Composition flowing through the conduit 62 passes through the spinner 66. The spinner 66 imparts a tangential rotation to the composition before the composition reaches the nozzle 30. The spinner 66 is inserted into the nozzle 30, up to the shoulder of the spinner 66. The spinner 66 and nozzle 30 are stationary. The spinner 66 may comprise a constant diameter pin with two longitudinal grooves disposed 180 degrees out on the downstream half of the axial length. The grooves terminate in a swirl chamber. The swirl chamber is disposed on the face of the spinner 66.

The spinner 66 may have two longitudinally opposed ends, an upstream end into which the aforementioned bent conduit 62 is fitted and a downstream end which fits into the nozzle 30. The spinner 66 may have a length of about 11 mm and a stepped diameter of about 4-5 mm. The spinner 66 may have two longitudinally oriented slots equally circumferentially spaced around the downstream portion thereof.

Upon exiting the spinner 66 the composition passes through the nozzle 30 for dispensing into the atmosphere or onto a target surface. The nozzle 30 may have a diameter of about 0.5 millimeters (“mm”) to about 6 mm, and may be radiused on the outside face. The composition is dispensed from the nozzle 30 in a predetermined spray pattern, which may vary according with the stroke speed, stroke length, etc. of the trigger 28 operation. Optionally, provision may be made for adjusting the spray pattern.

The entire pump assembly 53 may be encased in the housing 70. There may be no direct opening from the pump assembly 53 to the outside of the housing 70, except for the nozzle 30.

Referring to FIGS. 5-6, the trigger 28 may be configured to provide travel which is more perpendicularly/radially oriented relative to the longitudinal axis than the geometry shown in FIGS. 2-3. This travel orientation may be accomplished by providing mounting trunnions 68 disposed near the uppermost portion of the trigger 28. A rearward-facing protrusion 70 on the trigger 28 may pivot upwardly against a rocker arm 72 of an articulable crank rocker 74. The rocker arm 72 is mounted on two trunnions 69. The opposite end 76 of the crank rocker 74 articulates downwardly, to provide a force F aligned with or coincident the longitudinal axis. This force F displaces the piston 54 in the downward direction, pressurizing composition in the fluid chamber 58. Referring back to FIG. 4, composition in the lower portion of fluid chamber 58 is displaced by the piston 54, flows upwardly through the annular portion of fluid chamber 58, past valve 60 and into conduit 62.

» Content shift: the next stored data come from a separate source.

{"formula": "Ni₂W₃N", "sg": "No. 213", "xc": "r2SCAN meta-GGA", "cell parameter a [Å]": 6.625, "experimental value": "a = 6.663 Å (powder X-ray diffraction)"}
{"formula": "AA-stacked bilayer WS₂ (parallel, AbA AbA)", "case": "out-of-plane pressure of 1 GPa, stacking labeled bottom to top, anions in uppercase", "xc": "rev-vdW-DF2", "remark": "not checked against measurements; sensitive to the choice of valence shells", "relative stacking enthalpy (AbA BcB set to zero) [meV per unit cell]": 99.95, "d_int (distance between the layers' facing atomic planes) [Å]": 3.511}
{"formula": "pristine Cu(111)", "case": "reaction RuO4 → RuO4* (between the inhibitors) at a full inhibitor layer of aniline (bound by aniline → C6H6N* + ½ H2; 5.4 per nm²), less one molecule per cell,, surface cell area 1.48 nm²", "xc": "optB88-vdW//r²SCAN+rVV10", "remark": "not checked against measurements; the adsorbed precursor is ionized, so this holds only at about one per cell; the top may be a constrained point on the way into the layer", "barrier height measured from the adsorbed state [eV]": 1.09}
{"formula": "(413) TB in C11b WSi₂", "xc": "r2SCAN meta-GGA", "distance from the center of the largest interstitial hole to the nearest nucleus [Å]": 2.11}
{"formula": "aqueous species TaO(C₆H₄O₂)(OH)₂(H₂O)⁻", "case": "distorted octahedral, singlet, ligand bound by 2 phenolic O; ligand, in any protonation state: catecholate", "xc": "B3LYP-D4/C-PCM with no outer waters", "max. harmonic vib. freq. [1/cm]": 3828}
{"formula": "bare Ru(0001)", "case": "reaction Ta(NtBu)(NMe2)3 → Ta(NtBu)(NMe2)2* + NMe2* (Ta(NtBu)(NMe2)3 = (tert-butylimido)tris(dimethylamido)tantalum) at a full inhibitor layer of (dimethylamino)trimethylsilane (bound by SiMe3(NMe2) → SiC5H14N* + ½ H2; 1.9 per nm²), less one molecule per cell,, 1.57 nm² cell", "xc": "r²SCAN+rVV10", "remark": "an unconfirmed saddle", "QTAIM charge of the reacting Ta atom at the transition state [e]": 2.31, "QTAIM charge of the reacting N atom at the transition state [e]": -1.15}
{"formula": "Mo in place of one Co atom 4.0 Å below the ferromagnetic Co(0001) surface", "xc": "RPBE on rescaled rev-vdW-DF2 geometries", "remark": "the same calculation in rev-vdW-DF2 missed its lab check on pure metals", "Mo-for-Co substitutional energy E_subst (reference states: pure solid Mo, pure ferromagnetic solid Co) [eV]": 0.71}
{"formula": "*N₂H₄ → *NH₂NH + *H on Mo(110) predosed with fluorine to 7.1 atoms nm⁻²", "case": "supercell area of 1.12 nm²", "xc": "harmonic transition-state theory on r²SCAN+rVV10//rev-vdW-DF2", "remark": "the same calculation in rev-vdW-DF2 missed its lab check on clean surfaces' barriers; the layer rearranges into a higher form than its reference, and a lower one may exist", "log10 of the forward rate coefficient in s⁻¹ at 200 °C": 5.5, "log10 of the forward rate coefficient in s⁻¹ at 300 °C": 6.9, "log10 of the forward rate coefficient in s⁻¹ at 400 °C": 7.9, "common logarithm of the rate constant of the back reaction in s⁻¹ per site, at 300 °C and unit coverages": -1.1}
{"formula": "Rh/Rh(111), single adatom at a B-type step with alternating Rh and Ta edge atoms", "xc": "DFT (PBEsol)", "remark": "the added element's arrangement is assumed", "first-neighbor distance to Ta at the foot of the step [Å]": 2.45, "Bader net atomic charge at the bottom of the step [e]": -0.27, "magnitude of the Hirshfeld spin moment at the step's foot [Bohr magnetons]": 0.00}
{"formula": "freestanding (101)-oriented HfO₂ thin film 8 cation layers thick, cut from the ferroelectric orthorhombic Pca2_1 phase", "case": "polar along c, F⁻ addition (positive face) paired with O-to-F exchange (negative face), 2 of each per cell, in-plane area 36 Å²", "xc": "HSE06 on r²SCAN+rVV10 geometries", "remark": "not checked against measurements; it may have no barrier to the lower form; only metastable", "difference in vacuum energy level, positively poled face minus negatively poled face [eV]": 0.57, "IE shift vs. bare film (from bulk Ev, avg. of both faces) [eV]": 0.39}
{"formula": "gas-phase bond fission of GaClI yielding GaCl + I", "xc": "CCSD(T)//ωB97X-D3(BJ)", "remark": "not checked against measurements", "BDE(0 K) [eV]": 0.80}
{"formula": "Al(CH₃CH(CH₂)CH₃)Br₂ adspecies on the Al-terminated (110) surface of Al₃Ti", "xc": "r²SCAN+rVV10//rev-vdW-DF2", "remark": "the same calculation in rev-vdW-DF2 missed its lab check", "binding energy to the surface (negative if bound) [eV]": -2.07, "E_f (vs. Al(s), HBr(g), CH₄(g), H₂(g)) [eV]": -1.44}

An actuator 24 such as shown in FIGS. 2-3 provides the advantage of fewer parts than the actuator 24 of FIGS. 5-6. An actuator 24 such as shown in FIGS. 5-6 may be utilized when a more horizontal trigger 28 motion is desired, providing desirable ergonomics.

In a manually-actuated trigger sprayer, the pump assembly 53 may be configured as a pre-compression pump assembly as known to one of ordinary skill in the art.

Referring to FIGS. 7-13, the spray actuator 24 may be configured for an aerosol sprayer 20. The trigger 28 may be part of a larger trigger piece 82, and the rear of the trigger piece 82 has a bar 84 joined thereto, or integrally formed therewith. The trigger piece 82 also comprises a bearing portion 86. The bar 84 is configured to fit into recesses or slots 88 in shelves 90 that are located on the inside of the actuator housing 26, at the rear portion thereof. This allows the trigger piece 82 to rotate in a hinged fashion. The trigger 28, thus, extends from the front of the sprayer 20, and is operatively associated with the actuator housing 26. While the trigger piece 82 of FIGS. 7-13 is shown as part of an aerosol sprayer, it is to be appreciated that the trigger piece 82 may be adapted for use with a trigger 28 and pump assembly 53 of a manually-activated trigger sprayer 20.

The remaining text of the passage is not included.